A semi-analytical sinusoidal shear deformation theory for nonlinear dynamic response and vibration of CNT-FGM doubly curved shallow shells

This paper presents a semi-analytical approach for nonlinear vibration and dynamic response of ceramic-metal functionally graded doubly curved shallow shells reinforced by carbon nanotubes under three different types of boundary conditions. This approach utilizes a new sinusoidal shear deformation theory combined with von Karman's geometric nonlinearity. The proposed theory contains the sinusoidal distribution of transverse shear strains and satisfies the conditions of free transverse shear stress on both the top and bottom surfaces of the shell with only four unknown variables. The shells are made of a ceramic-metal matrix reinforced by carbon nanotubes with two types of distributions, both uniform distributions and functionally graded distributions.
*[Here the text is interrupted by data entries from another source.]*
Estimates from a network trained on simulations for known or invented materials (not simulated directly).

Formula & Functional & Remark & Work of separation [J/m²] \\
\hline
ZrRh₃(111) grown on Ba(0001) (P6₃/mmc) & ML-r2SCAN+rVV10 & this method failed a lab check & 2.34 \\
P-4m2 AlGaAs2(100) [zincblende (110)] on C2/m Al2O3(100) & ML-r2SCAN+rVV10 & this method failed a lab check & 0.35 \\
Nb₄AlC₃(0001) grown on AuBr(001), lattice match 2 & ML-r2SCAN+rVV10 & this method failed a lab check & 1.87 \\
Cmcm HfGe2(021) on Pnma Mg2SiO4(100) & ML-r2SCAN+rVV10 & this method failed a lab check & 0.77 \\
Imm2 Cu2SnTe3(010) on P63/mmc MoSe2(0001) & ML-r2SCAN+rVV10 & this method failed a lab check & 0.21 \\
BaPdS₂(110) grown on AgAlS₂(103) & ML-r2SCAN+rVV10 & this method failed a lab check & 0.73 \\
Ta(100) grown on Nb₃Sn(111) & ML-r2SCAN+rVV10 & this method failed a lab check & 4.54 \\
InTe(110) grown on Cs₂TeBr₆(100) & ML-r2SCAN+rVV10 & this method failed a lab check & 0.18 \\
I-42d MgSiAs2(100) on I4/mmm Ca4Bi2O(001) & ML-r2SCAN+rVV10 & this method failed a lab check & 0.76 \\
InGaO₃(11-20) grown on Cu(100), lattice match 3 & ML-r2SCAN+rVV10 & this method failed a lab check & 1.71 \\
Rh(100) grown on La₂Hf₂O₇(110) & ML-r2SCAN+rVV10 & this method failed a lab check & 1.09 \\
Mo₂GaC(0001) grown on TbN(100), lattice match 2 & ML-r2SCAN+rVV10 & this method failed a lab check & 2.45 \\
tetragonal BaTiO₃(110) grown on CdSnAs₂(100), lattice match 3 & ML-r2SCAN+rVV10 & this method failed a lab check & 0.63 \\
bcc W(110) grown on YPt₂(111) & ML-r2SCAN+rVV10 & this method failed a lab check & 4.27 \\
Ba₂In₂O₅(100) grown on Ba₂ZrO₄(001) & ML-r2SCAN+rVV10 & this method failed a lab check & 1.44 \\
ScAlN₂(100) [wurtzite (11-20)] grown on CuBSe₂(110) & ML-r2SCAN+rVV10 & this method failed a lab check & 1.18 \\
Ca₂Sn(001) grown on Ca₂GeO₄(100) & ML-r2SCAN+rVV10 & this method failed a lab check & 1.26 \\
Al(100) grown on NdN(100) & ML-r2SCAN+rVV10 & this method failed a lab check & 1.52 \\
Fm-3m SrF2(110) on P42/mnm GeO2(100) & ML-r2SCAN+rVV10 & this method failed a lab check & 0.44 \\
TiH₂(101) grown on Te₂O₅(100) & ML-r2SCAN+rVV10 & this method failed a lab check & 3.23 \\
ZnTe(100) grown on Ba₂ZnN₂(001) & ML-r2SCAN+rVV10 & this method failed a lab check & 1.10 \\
Ta₃N₅(001) grown on AlInP₂(100) [zincblende (110)] & ML-r2SCAN+rVV10 & this method failed a lab check & 1.27 \\
F-43m ZnSe(100) on C2/c SrSiO3(11-1) & ML-r2SCAN+rVV10 & this method failed a lab check & 0.67 \\
SrHfO₃(001) grown on PdS(001) & ML-r2SCAN+rVV10 & this method failed a lab check & 1.12 \\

Approximate values from a learned model for known or invented materials (not first-principles results).

CePbRa2O6 in #148 by ML-r²SCAN shifted to the HSE06 gap => direct absorption coefficient at 589 nm 0.0 per μm
Sn2TeS6 in #15 by ML-r²SCAN+rVV10 shifted to the HSE06 gap => direct absorption coefficient at 589 nm 1.8 per μm
LaNaCs2As2 in #72 by ML-r²SCAN+rVV10 shifted to the HSE06 gap => direct absorption coefficient at 589 nm 1.3 per μm
AlScHgS4 in #74 by ML-r²SCAN shifted to the HSE06 gap => direct absorption coefficient at 589 nm 1.9 per μm
Hg2As2O7 in #227 by ML-r²SCAN shifted to the HSE06 gap => direct absorption coefficient at 589 nm 0.2 per μm
O10H7BrN2 in #14 by ML-r²SCAN+rVV10 shifted to the HSE06 gap => direct absorption coefficient at 589 nm 0.0 per μm
Li3PaNp2N6 in C2/m by ML-r²SCAN shifted to the HSE06 gap => direct absorption coefficient at 589 nm 2.2 per μm
Au2Ni2Hf4SrO12 in #2 by ML-r²SCAN shifted to the HSE06 gap => direct absorption coefficient at 589 nm 0.0 per μm
MoCuCsO4 in #82 by ML-r²SCAN+U shifted to the HSE06 gap => direct absorption coefficient at 589 nm 0.0 per μm
Ti2MgHf2O9 in #166 by ML-r²SCAN shifted to the HSE06 gap => direct absorption coefficient at 589 nm 0.0 per μm
La4As2Se3 in C2/c by ML-r²SCAN+rVV10 shifted to the HSE06 gap => direct absorption coefficient at 589 nm 11.3 per μm
YBiO3 in #62 by ML-r²SCAN shifted to the HSE06 gap => direct absorption coefficient at 589 nm 0.0 per μm
Cs2SiN2 in #72 by ML-r²SCAN shifted to the HSE06 gap => direct absorption coefficient at 589 nm 0.0 per μm
La6TeO12 in #148 by ML-r²SCAN shifted to the HSE06 gap => direct absorption coefficient at 589 nm 0.0 per μm
Ag2LiKCl4 in #23 by ML-r²SCAN+rVV10 shifted to the HSE06 gap => direct absorption coefficient at 589 nm 0.0 per μm
AlGaZn4As2Se4 in #25 by ML-r²SCAN shifted to the HSE06 gap+SOC => direct absorption coefficient at 589 nm 1.2 per μm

Properties predicted by machine learning for real and hypothetical materials (not calculations)

We ran ML-HSE06 on Sr2BiRuO6 [C2/m, No. 12] (remark: without LO-TO splitting) and found that its highest Γ-point phonon frequency is 697 cm⁻¹. We ran ML-r²SCAN+rVV10 on Y4ScSb5 [I4/m, No. 87] (remark: without LO-TO splitting) and found that its highest Γ-point phonon frequency is 201 cm⁻¹. We ran ML-r2SCAN on AgTeO2(VO3) [Pbcn, No. 60] (remark: without LO-TO splitting) and found that its highest Γ-point phonon frequency is 957 cm⁻¹. When LaMn3H2O2F8 [P-3m1, No. 164] is calculated with ML-r²SCAN+U (remark: without LO-TO splitting), the highest Γ-point phonon frequency is 3237 cm⁻¹.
AlAuZn₃N₄ (P2₁/c, #14) by ML-DFT-r2SCAN -> estimated smallest direct gap 0.81 eV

Crystal & Symmetry & System & Theory & Result \\
\hline
PdGe2P8 & P4mm & - & ML-r²SCAN & absorption of a small sphere in water (700 to 1350 nm) 5.12 μm²/μm³ \\
Ca2CrSbO6 & P21/m & - & ML-r2SCAN+U & density 5.03 g/cm³ \\
PaP2S7 & Fddd & temp. 300 K & ML-r2SCAN+rVV10 & lattice thermal conductivity 1.63 W/(m K) \\
Pd2Co2Al7 & C2/m & - & ML-r²SCAN & resistivity times mean free path along best axis 15.7 ×10⁻¹⁶ Ω m² \\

| compound | space group | case | method | remark | result |
|---|---|---|---|---|---|
| α-Ga2O3(0001) contacted by LaPt5 | - | - | ML-DFT-r2SCAN | - | specific interface energy γi 0.5 J m-2 |
| TaCa3O | Pm-3m, #221 | - | ML-r2SCAN+rVV10 | - | predicted electronic band gap 0.0 eV |
| SrF2(111) grown on YNiBi(100) | - | - | ML-r2SCAN+rVV10 | this method failed a lab check | work of separation W_sep 0.7 J m-2 |
| SnSeS | P2_1/c, #14 | native S interstitial, in the growth that favours it most | ML-r2SCAN+rVV10 with HSE06 band edges | further charges may be stable | formation energy with the Fermi level at midgap 0.7 eV |
| Ir5Cu2V3Hf | P4/mmm, #123 | - | ML-DFT-r2SCAN | - | formation energy per atom -0.5 eV atom⁻¹ |
| interface between Re3Mn and a-SiO2 | - | - | ML-DFT-r2SCAN | a learned potential made the glass; this method failed a lab check | effective work function 4.3 eV |
| BeYAsTe | Pmn21 | - | ML-DFT-r2SCAN | - | electronic contribution to the dielectric constant 9 |
| SnGa2Nb2TiO10 | P-1, #2 | neutral vacancy on the O sublattice, O-rich | ML-DFT-r2SCAN | - | E_f 4.7 eV |
| BaSiN2 | Cmce | Te on N's site | ML-r2SCAN with HSE06 band edges | further charges may be stable | ε(0/−) − Ev 3.1 eV |
| Cs21Cu2AgPb24 | Cm | - | ML-r2SCAN+rVV10 | - | bulk modulus 12 GPa |
| Pt5SnP | P4/mmm, #123 | - | ML-DFT-r2SCAN | - | electron-phonon resistivity at 300 K 33 μΩ-cm |
| a-Ge31Si13Te40Se16 (at.%) | - | - | ML-r2SCAN+rVV10 | a learned potential made the glass | elastic modulus (E) 23 GPa |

| crystal | space group | case | method | remark | result |
|---|---|---|---|---|---|
| MgScAlCl6 | P-31c | - | ML-r2SCAN+rVV10 shifted to the HSE06 gap | - | lowest photon energy with direct absorption coefficient α_dir ≥ 10 μm⁻¹ 3.40 eV |
| Bi2Ge3O9 | P6_3/m | Ir atom occupying a Ge lattice site (Ir_Ge), in the growth limit that most favours this defect | ML-r2SCAN with HSE06 band edges | further charges may be stable | E_form at the VBM (q = -1) 4.39 eV |
| Si17H21NO | P-42m | - | ML-r2SCAN + spin-orbit coupling | - | spin-splitting parameter α of the conduction band 0.0044 eV Å |
| Ba2Pb3S8 | C2/m | at 300 K | ML-r2SCAN+rVV10 | - | volumetric heat capacity at constant volume 1.31 MJ/(m³ K) |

Predictions of a model fitted to DFT for possibly hypothetical materials (not first-principles results).

At the ML-r2SCAN+rVV10 with HSE06 band edges level, the Ir(111)/ML ZrS₃ junction (remark: this method failed a lab check) shows an n-type Schottky barrier of 0.26 eV.

According to ML-HSE06, a Nb_Zr center in ZrO₂ in Pca2₁ (remark: further charges may be stable) has a (0/1+) defect level above the top of the valence band of 3.72 eV.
| Compound | Symmetry | System | Functional | Remark | Result |
|---|---|---|---|---|---|
| monoclinic LiAgP2S6 | C2/m | (100) face | ML-r2SCAN+rVV10 | - | surface energy σ 0.19 J/m² |
| V3Ge on AlN(000-1) | - | - | ML-r2SCAN with HSE06 band edges | this method failed a lab check | Schottky barrier height for electrons 2.33 eV |
| Al/Si0.25Ge0.75 on Si0.5Ge0.5(001) | - | - | ML-HSE06+SOC | this method failed a lab check | valence-band offset (Al minus Si0.25Ge0.75) -0.75 eV |
| orthorhombic Y3Pd2Ga7 | Cmmm | - | ML-r2SCAN meta-GGA | - | heat of formation -0.74 eV/atom |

# ML estimates for known or invented materials

Ga₄Ge₃O₁₂ (space group No. 62) by ML-hybrid DFT (HSE06) -> E_f -1.8 eV/atom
PaCl₄ [P1] was studied in ML-HSE06 hybrid DFT, where its estimated energy band gap equals 2.8 eV.
Within ML-HSE06 hybrid DFT, K₂SnSeS₂ [Cmc2₁] is found to have an estimated energy band gap of 2.9 eV.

Neural-network predictions for real and hypothetical materials.

ML-r²SCAN+U run on orthorhombic BaTlF₅ (space group P2₁2₁2₁, #19) finished: elastic shear modulus = 22.2 GPa
ML-r2SCAN meta-GGA run on Cr3WAl2C2 (space group P3m1) finished: elastic shear modulus = 128 GPa
ML-r²SCAN+U run on monoclinic Cu₉Mg₈Fe₃Sb₄O₂₇ (space group Cm, #8) finished: elastic shear modulus = 51 GPa
ML-r2SCAN meta-GGA run on orthorhombic SrScCu₁₀ (space group Pmmm, #47) finished: elastic shear modulus = 42.6 GPa
ML-r2SCAN meta-GGA run on LaMg2VN4 (space group I-42m) finished: elastic shear modulus = 55 GPa
ML-r²SCAN+rVV10 run on Ba3Sc2P4 (space group P212121) finished: elastic shear modulus = 22.4 GPa
ML-r2SCAN meta-GGA run on hexagonal KLi₄Ti₆B₁₈ (space group P6/mmm, #191) finished: elastic shear modulus = 76 GPa
ML-DFT (PBEsol) run on tetragonal Hf₅Ge₃ (space group I4/mcm, #140) finished: elastic shear modulus = 73 GPa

Neural-network predictions for materials that may not exist:

Task: estimate the ML-r²SCAN+rVV10 result for Fm-3m Li2Te(111)/P63mc GaN(10-10) (remark: this method failed a lab check).
Answer: work of separation (WoS) 0.92 J/m2

Q: What does ML-r²SCAN+rVV10 with HSE06 band edges give for the interface between Pb(001) and TiO2(101) (anatase structure)?
A: The electron barrier height is 0.18 eV.

Task: estimate the ML-r²SCAN+U, with HSE06's ε∞ result for orthorhombic Co1 O8 Sr4 Ta1 in Cmmm.
Answer: static dielectric constant ε0 15.7

Q: What does an ML model of the study of adsorption in HSE06 (starting from r²SCAN+rVV10's structures) give for the (111) surface of Pd5As3 in P21/m?
A: The HSE06-calculated oxygen adsorption energy ΔE_O is 1.44 eV.

Task: estimate the ML-r²SCAN+rVV10 result for P6/mmm NdGa2(10-11)/P42/mnm SnO2(100) (remark: this method failed a lab check).
Answer: work of separation (WoS) 2.14 J/m2

Task: estimate the ML-r²SCAN+rVV10 result for the (01-18) surface of Zr3TaP8 in R-3m.
Answer: vacuum work function 4.64 eV

Task: estimate the ML-DFT (r2SCAN) result for a (100)-oriented surface of tetragonal K2 O3 Sn2 in P42/nnm (from the bulk band edges).
Answer: ionization potential 2.86 eV

Task: estimate the ML-DFT (r2SCAN) result for triclinic B12 Co12 Mg3 Nb1 Si1 in P1.
Answer: enthalpy of formation -0.29 eV/atom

Surrogate-model predictions for materials that may not exist:

rhombohedral Gd₃BGe₄O₁₄ [R3̄m] by ML-r²SCAN → predicted energy band gap 3.93 eV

# Neural-network predictions

| Formula | Space group | Method | Long-wavelength Δn |
|---|---|---|---|
| Ba4CaTeO8 | P1 | ML-r2SCAN+rVV10 shifted to the HSE06 gap | 0.0193 |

Estimates, from a fitted model

For each compound: ML-estimated Debye characteristic temperature [kelvin]; ML-estimated modulus of elasticity [GPa]; ML-estimated formation enthalpy [eV atom⁻¹]; ML-estimated bulk modulus [GPa]; ML-estimated average volume per atom [Å³]
EuCoPt2: 200 129 -0.64 130 17.7
Zr4Sb2O: 260 138 -1.44 130 19.5
Ta0.95Ni0.05: 260 184 -0.02 200 17.8
Ba0.97Sr0.03Ag2SnSe4: 160 36.9 -0.83 34 28
tetragonal DyMoPt3 (space group #99): 260 210 -0.74 190 17.1
H5C6ClO2: 290 16.8 -0.21 11 10.9
CrGdAgTe3: 180 57 -0.79 47 27
EuAl3.45Ga0.55: 340 91 -0.38 59 21
KLuO2: 390 148 -3.08 90 15.3
Al2Au3La: 220 98 -0.68 110 19.7
Al20TeMo4: 460 180 -0.23 110 16.3
Ta4Ni3Sb16: 270 133 -0.21 100 22
FePd2S2: 270 107 -0.42 120 15.1
tetragonal Fe2S (space group #129): 360 128 -0.33 100 13.0
LiFe6: 420 156 0.03 120 12.1
BaBrSe2: 180 35.5 -1.56 27 31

Learned estimates of DFT results for possibly hypothetical materials (not simulated directly).

With ML-r2SCAN meta-GGA, we obtain for the Ba2Cu2In(100) surface (Cmmm, no. 65) a work function of 2.50 eV.

With ML-r²SCAN, quasi-harmonic to first order, we obtain for ZnPt5P (P4/mmm, no. 123) a mean linear thermal expansion at 300 K by r2SCAN of 9.9 10⁻⁶/K.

Equations of motion are derived from Hamilton's principle and then solved by the Galerkin method and Airy's stress function in which the closed-form solutions of the shells with fully simply supported edges, fully clamped edges, and two opposite simply supported and two opposite clamped edges are obtained. The study investigates the effects of boundary conditions, distribution types, volume fraction of carbon nanotubes, and geometrical parameters on the dynamic response, free and forced vibration of doubly curved shallow shells through numerical results.